Commissions are a time-honored Washington method of outsourcing difficult decisions. Budget hawks, including many lawmakers, say Congress has shown that it lacks the political will to get the budget under control.

Commissions have allowed Congress to close outdated military bases over the past two decades and shore up Social Security in the early 1980s.

But most find their proposals simply gather dust.

Typically what happens with commissions is nothing, said Stan Collender, a budget expert at Qorvis Communications who served on a commission during the 1990s to study whether the United States should create a special budget for capital expenditures.

HOW WOULD IT WORK?

The White House's preliminary proposal calls for 18 commissioners: six congressional Democrats, six congressional Republicans, and six appointed by the administration.

Congressional leaders would name the lawmakers on the panel. Likely members include the top lawmakers on the House and Senate Budget committees.

The commission would have most of the year to come up with recommendations to get the budget under control, and could present them to Congress after the November 2010 elections, when lawmakers presumably are feeling less pressure to pander to voters.

Democratic leaders in Congress have promised the White House that they will bring the commission's findings up for a vote, though they are not legally required to do so.

WILL IT SUCCEED?

The commission faces several hurdles. First, the White House and congressional leaders must appoint members who are viewed as credible by Washington policymakers and willing to sign off on what is likely to be an unappetizing set of recommendations.
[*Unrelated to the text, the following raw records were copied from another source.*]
{"compound": "Sn2SbBr", "space_group": "P-6m2", "system": "(11-20) surface, 4.3 Å film", "method": "HSE06 hybrid DFT", "calculated VBM–CBM gap [eV]": 0.75}
{"compound": "chromium(III) bromide", "space_group": "R-3, No. 148", "measured": "optical gap = 1.48 eV (1.6 K, photoluminescence)", "method": "HSE06 hybrid DFT", "calculated VBM–CBM gap [eV]": 2.89}
{"compound": "Nb4CrN5", "space_group": "I4/mmm", "method": "r2SCAN meta-GGA", "remark": "not the ground state", "calculated VBM–CBM gap [eV]": 0.00}
{"compound": "thorium monoantimonide", "system": "(001)-oriented film, roughly 13 Å in thickness, outermost Sb sites occupied by Sn", "method": "rev-vdW-DF2", "calculated VBM–CBM gap [eV]": 0.00}
{"compound": "hafnon (hafnium orthosilicate)", "system": "(110) facet, film 9.3 angstroms in thickness", "measured": "bulk HfSiO4 (amorphous): band gap = 6.0 eV", "method": "HSE06@PBE", "calculated VBM–CBM gap [eV]": 6.29}
{"compound": "iron phosphorus trisulfide", "system": "isolated sheet", "method": "LAK", "calculated VBM–CBM gap [eV]": 0.00}
{"compound": "In2SeS", "space_group": "P3m1, No. 156", "method": "WC", "calculated VBM–CBM gap [eV]": 0.38}
{"compound": "ZnBe3O4(010) surface", "space_group": "Amm2, No. 38", "system": "film 6.8 angstroms in thickness", "method": "DFT (PBE)", "calculated VBM–CBM gap [eV]": 0.49}
{"compound": "Sn4S6TeSe", "space_group": "Cm, No. 8", "method": "HSE06@PBE", "calculated VBM–CBM gap [eV]": 0.78}
{"compound": "bismuth telluride iodide", "space_group": "P63mc, No. 186", "measured": "BiTeI (P3m1): optical gap = 0.46 eV (light polarised E parallel to c, possibly direct transition)", "method": "PBE0@PBE", "calculated VBM–CBM gap [eV]": 2.25}
{"compound": "Ga3As2Sb", "space_group": "I-4m2", "method": "BLYP", "calculated VBM–CBM gap [eV]": 0.00}
{"compound": "PbGe2C(11-20) surface", "space_group": "P-6m2, No. 187", "system": "film 5.9 angstroms in thickness", "method": "DFT-LDA", "calculated VBM–CBM gap [eV]": 0.00}
{"compound": "HgBaO2(11-20) surface", "space_group": "R-3m, No. 166", "system": "film 8.4 angstroms in thickness", "method": "DFT (PBE)", "calculated VBM–CBM gap [eV]": 2.09}
{"compound": "Al3GaZn6O12", "space_group": "Cm, No. 8", "method": "r²SCAN+D3(BJ)-ATM", "calculated VBM–CBM gap [eV]": 1.98}
{"compound": "InGa2Al2As5", "space_group": "R3m", "system": "(11-20) surface, 8.1 Å film", "method": "DFT-LDA", "calculated VBM–CBM gap [eV]": 0.96}
{"compound": "PtSiS(001) surface", "space_group": "P213, No. 198", "system": "film 5.8 angstroms in thickness", "method": "HSE06@PBE", "calculated VBM–CBM gap [eV]": 1.49}
{"compound": "FeAs2", "space_group": "Pnnm", "system": "(100) surface, 5.2 Å film", "measured": "bulk FeAs2 (marcasite, Pnnm): band gap = 0.2 eV (single crystal, electrical resistivity)", "method": "DFT-LDA", "calculated VBM–CBM gap [eV]": 0.00}
{"compound": "tetragonal germania", "measured": "band gap = 4.68 eV (rutile)", "method": "PBEsol+D3(BJ)", "calculated VBM–CBM gap [eV]": 1.64}
{"compound": "indium(III) arsenide", "system": "(110)-oriented film, roughly 9 Å in thickness, outermost As sites occupied by N", "method": "r²SCAN+D4", "calculated VBM–CBM gap [eV]": 0.16}
{"compound": "zinc-blende BP", "space_group": "F-43m", "system": "(110) surface, 14.4 Å film", "measured": "bulk BP (F-43m): band gap = 2.1 eV (indirect)", "method": "DFT (PBEsol)", "calculated VBM–CBM gap [eV]": 0.27}
{"compound": "PdAg3", "system": "(100) film, about 10 Å thick, with Ni for the outermost Pd", "method": "DFT (PBE)", "calculated VBM–CBM gap [eV]": 0.00}
{"compound": "Ta4NbC5", "system": "(100) film, about 9 Å thick ({211} on the underlying cubic axes), with W for the outermost Ta", "method": "optB86b-vdW", "calculated VBM–CBM gap [eV]": 0.00}
{"compound": "Mg2Hg2SeTe3", "space_group": "Pm", "method": "PBE+D3(BJ)", "calculated VBM–CBM gap [eV]": 0.38}
{"compound": "HfTiO4", "space_group": "P4/nbm", "measured": "HfTiO4 (orthorhombic, Pbcn): optical gap = 3.42 eV (nanostructure, nanocrystalline sputtered film, allowed indirect transition, optical transmission)", "method": "r2SCAN meta-GGA", "calculated VBM–CBM gap [eV]": 3.35}
{"compound": "wurtzite AlAs", "space_group": "P63mc", "system": "(10-10) surface, 3.5 Å film", "measured": "bulk AlAs (F-43m): band gap = 2.17 eV (298 K)", "method": "rSCAN", "calculated VBM–CBM gap [eV]": 2.88}
{"compound": "HfTeS", "system": "sheet", "method": "HSEsol", "calculated VBM–CBM gap [eV]": 0.80}
{"compound": "Ti2SiGe(100) surface", "space_group": "Pmn21, No. 31", "system": "film 3.7 angstroms in thickness", "method": "DFT (PBEsol)", "calculated VBM–CBM gap [eV]": 0.00}
{"compound": "beta-platinum diiodide", "method": "HSE06 hybrid DFT", "calculated VBM–CBM gap [eV]": 1.88}
{"compound": "SnHfO4(001) surface", "space_group": "P21/c, No. 14", "system": "film 10.8 angstroms in thickness", "method": "PBE0@PBE", "calculated VBM–CBM gap [eV]": 4.67}
{"compound": "Hf5CN4(110) surface", "space_group": "I4/m, No. 87", "system": "film 5.1 angstroms in thickness", "method": "DFT (PBE)", "calculated VBM–CBM gap [eV]": 0.00}
{"compound": "magnesium germanium nitride(11-20) surface", "space_group": "R3m, No. 160", "system": "film 6.4 angstroms in thickness", "measured": "MgGeN2 (Pna21): band gap = 4.28 eV (film, optical transmittance)", "method": "r2SCAN meta-GGA", "calculated VBM–CBM gap [eV]": 1.31}
{"compound": "Bi3SbSeTe5", "space_group": "Cm", "system": "sheet, 1 layer", "method": "optB88-vdW", "calculated VBM–CBM gap [eV]": 0.97}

The panel's co-chairs, Democrat Erskine Bowles and Republican Alan Simpson, helped craft a deal in the 1990s that led to budget surpluses for several years.

Second, the panel must withstand fierce lobbying by interest groups on the left or the right, which fear that it could recommend tax increases or cuts to favored programs.

Finally, it will have to win approval in Congress.

The Senate defeated a proposal to set up a commission on its own last month after seven Republicans who had backed the plan voted against it, and lawmakers are not likely to be more receptive to a White House-backed commission in which they have no personal stake.

The president would have stood a greater chance of success, but would have faced more personal political risk, by announcing an informal process -- inviting the Republican leaders into the Cabinet Room to negotiate, and in effect daring them not to show up and to bargain in good faith, said Joe Minarik, a former budget official under Democratic President Bill Clinton.